• happybadger [he/him]
    ·
    4 years ago

    It's a significant mayoral position but it's not a national position and as a progressive he's either coming up against the most powerful concentrations of neoliberalism in the country with a half-baked ideological counter to them or he's immediately going to be pulled right by those forces and sabotage what little credentials he had as a progressive. To me that's a step down from what Buttigieg got, where he can at least advocate for policies at a federal level. Buttigieg can blame his failures on other federal entities but still push a pie-in-the-sky dream of functioning rail infrastructure. Yang will have the full responsibility of implementing policies hostile to all of the entrenched powers of an authoritarian city-state without them being neutered to the point of uselessness by every other liberal.

    To me that's giving him the rope to hang himself with. If he loses the primary he's the guy who fails at a national and local level.
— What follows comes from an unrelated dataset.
Simulation summary

According to r2SCAN meta-GGA, Ag3Ga3Sn (P6_3/mmc, hexagonal) has an electric field gradient Vzz at Ag of 1.69 ×10²¹ V/m², an EFG asymmetry (Ag) of 0.75, an electric field gradient Vzz at Ga of -4.15 ×10²¹ V/m², an EFG asymmetry (Ga) of 0.50, a magnitude of the Ga quadrupole coupling constant of 17.1 MHz and a highest-frequency Ga NQR line of 8.92 MHz. At the r2SCAN meta-GGA level, K2TlF3 (C2/m, monoclinic) shows an electric field gradient Vzz at Tl of -0.38 ×10²¹ V/m² and an EFG asymmetry (Tl) of 0.40. At the r2SCAN meta-GGA level, YMnGa (Pnma, orthorhombic) shows an electric field gradient Vzz at Ga of -2.70 ×10²¹ V/m², an EFG asymmetry (Ga) of 0.79, a magnitude of the Ga quadrupole coupling constant of 11.2 MHz and a highest-frequency Ga NQR line of 6.14 MHz. At the r2SCAN meta-GGA level, La2Co2Al2C (C2/m) shows an electric field gradient Vzz at La of 2.88 ×10²¹ V/m², an EFG asymmetry (La) of 0.71, a magnitude of the La quadrupole coupling constant of 14.4 MHz, a highest-frequency La NQR line of 2.92 MHz, an electric field gradient Vzz at Co of -3.78 ×10²¹ V/m² and an EFG asymmetry (Co) of 0.63. At the r2SCAN meta-GGA level, Na2LiAs (P6_3/mmc, hexagonal) shows an electric field gradient Vzz at Na of -0.39 ×10²¹ V/m², an EFG asymmetry (Na) of 0.00, a magnitude of the Na quadrupole coupling constant of 0.988 MHz, a highest-frequency Na NQR line of 0.494 MHz, an electric field gradient Vzz at Li of 0.28 ×10²¹ V/m² and an EFG asymmetry (Li) of 0.00. According to r2SCAN+rVV10, K3In2I5 (C2/m, monoclinic) has an electric field gradient Vzz at In of 0.36 ×10²¹ V/m², an EFG asymmetry (In) of 0.14, a magnitude of the In quadrupole coupling constant of 6.74 MHz and a highest-frequency In NQR line of 1.12 MHz. According to r2SCAN+U, CaMn3Ga4O12 (Im-3, cubic) has an electric field gradient Vzz at Ca of 0.00 ×10²¹ V/m², an electric field gradient Vzz at Mn of 11.0 ×10²¹ V/m², an EFG asymmetry (Mn) of 0.30, a magnitude of the Mn quadrupole coupling constant of 87.8 MHz, a highest-frequency Mn NQR line of 25.9 MHz and an electric field gradient Vzz at Ga of 0.29 ×10²¹ V/m². According to r2SCAN meta-GGA, Zr3Pd3In2Al (Amm2, orthorhombic) has an electric field gradient Vzz at In of -5.98 ×10²¹ V/m², an EFG asymmetry (In) of 0.96, a magnitude of the In quadrupole coupling constant of 112 MHz, a highest-frequency In NQR line of 17.2 MHz, an electric field gradient Vzz at Al of 0.54 ×10²¹ V/m² and an EFG asymmetry (Al) of 0.64. According to r2SCAN+rVV10, Cs2Hg2SnI4 (I4/mmm) has an electric field gradient Vzz at I of 24.7 ×10²¹ V/m², an EFG asymmetry (I) of 0.09, a magnitude of the I quadrupole coupling constant of 410 MHz and a highest-frequency I NQR line of 123 MHz. According to r2SCAN+U, LaUPu2O8 (Pmmm, orthorhombic) has an electric field gradient Vzz at La of 1.54 ×10²¹ V/m², an EFG asymmetry (La) of 0.68, a magnitude of the La quadrupole coupling constant of 7.69 MHz and a highest-frequency La NQR line of 1.57 MHz. According to r2SCAN meta-GGA, Hf5Sn3Se (P6_3/mcm, hexagonal) has an electric field gradient Vzz at Sn of 11.0 ×10²¹ V/m², an EFG asymmetry (Sn) of 0.29, an electric field gradient Vzz at Se of -8.77 ×10²¹ V/m² and an EFG asymmetry (Se) of 0.00. At the r2SCAN meta-GGA level, AgAuZn3 (Pnma, orthorhombic) shows an electric field gradient Vzz at Ag of -2.39 ×10²¹ V/m² and an EFG asymmetry (Ag) of 0.91. According to r2SCAN+rVV10, Cs2CeBi2S6 (C2/m, monoclinic) has an electric field gradient Vzz at Cs of -12.3 ×10²¹ V/m², an EFG asymmetry (Cs) of 0.13, a magnitude of the Cs quadrupole coupling constant of 1.02 MHz, a highest-frequency Cs NQR line of 0.219 MHz, an electric field gradient Vzz at Ce of 6.76 ×10²¹ V/m² and an EFG asymmetry (Ce) of 0.11. According to r2SCAN meta-GGA, Hf3Ir2Zn (Cmmm, orthorhombic) has an electric field gradient Vzz at Zn of -2.20 ×10²¹ V/m², an EFG asymmetry (Zn) of 0.14, a magnitude of the Zn quadrupole coupling constant of 6.48 MHz and a highest-frequency Zn NQR line of 1.94 MHz. According to r2SCAN meta-GGA, Y2RhPd (Pmc2_1, orthorhombic) has an electric field gradient Vzz at Rh of -1.52 ×10²¹ V/m², an EFG asymmetry (Rh) of 0.81, an electric field gradient Vzz at Pd of 5.52 ×10²¹ V/m², an EFG asymmetry (Pd) of 0.56, a magnitude of the Pd quadrupole coupling constant of 88.2 MHz and a highest-frequency Pd NQR line of 25.1 MHz. According to r2SCAN meta-GGA, delafossite AgAlO2 (R-3m, rhombohedral) has an electric field gradient Vzz at O of 3.90 ×10²¹ V/m², an EFG asymmetry (O) of 0.00, a magnitude of the O quadrupole coupling constant of 2.41 MHz and a highest-frequency O NQR line of 0.724 MHz.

If he wins the election he's Andrew Yang and people expect him to be Bernie-lite instead of a techbro now affiliated with the NYPD and Wall Street.

    • DetroitLolcat [he/him]
      ·
      edit-2
      4 years ago

      I mean yeah it's a step down from what Buttigieg got, Yang got like one-tenth of the vote Buttigieg got in the primary. Buttigieg got fifth place overall and "won" a state, Yang dropped out after getting dump-trucked by Tulsi Gabbard and Tom Steyer in New Hampshire.

      I also don't think Yang cares about his progressive credentials. I don't think Yang ran as a progressive in the primary nor does he want to be referred to as one. He was the farthest right candidate in the primary on entitlement spending and the minimum wage and after dropping out bashed Bernie on CNN then endorsed Biden. He is the future of centrist Dems and ran as such. I don't think people are voting Yang expecting him to be Bernie-lite nor do I think he wants to be Bernie-lite.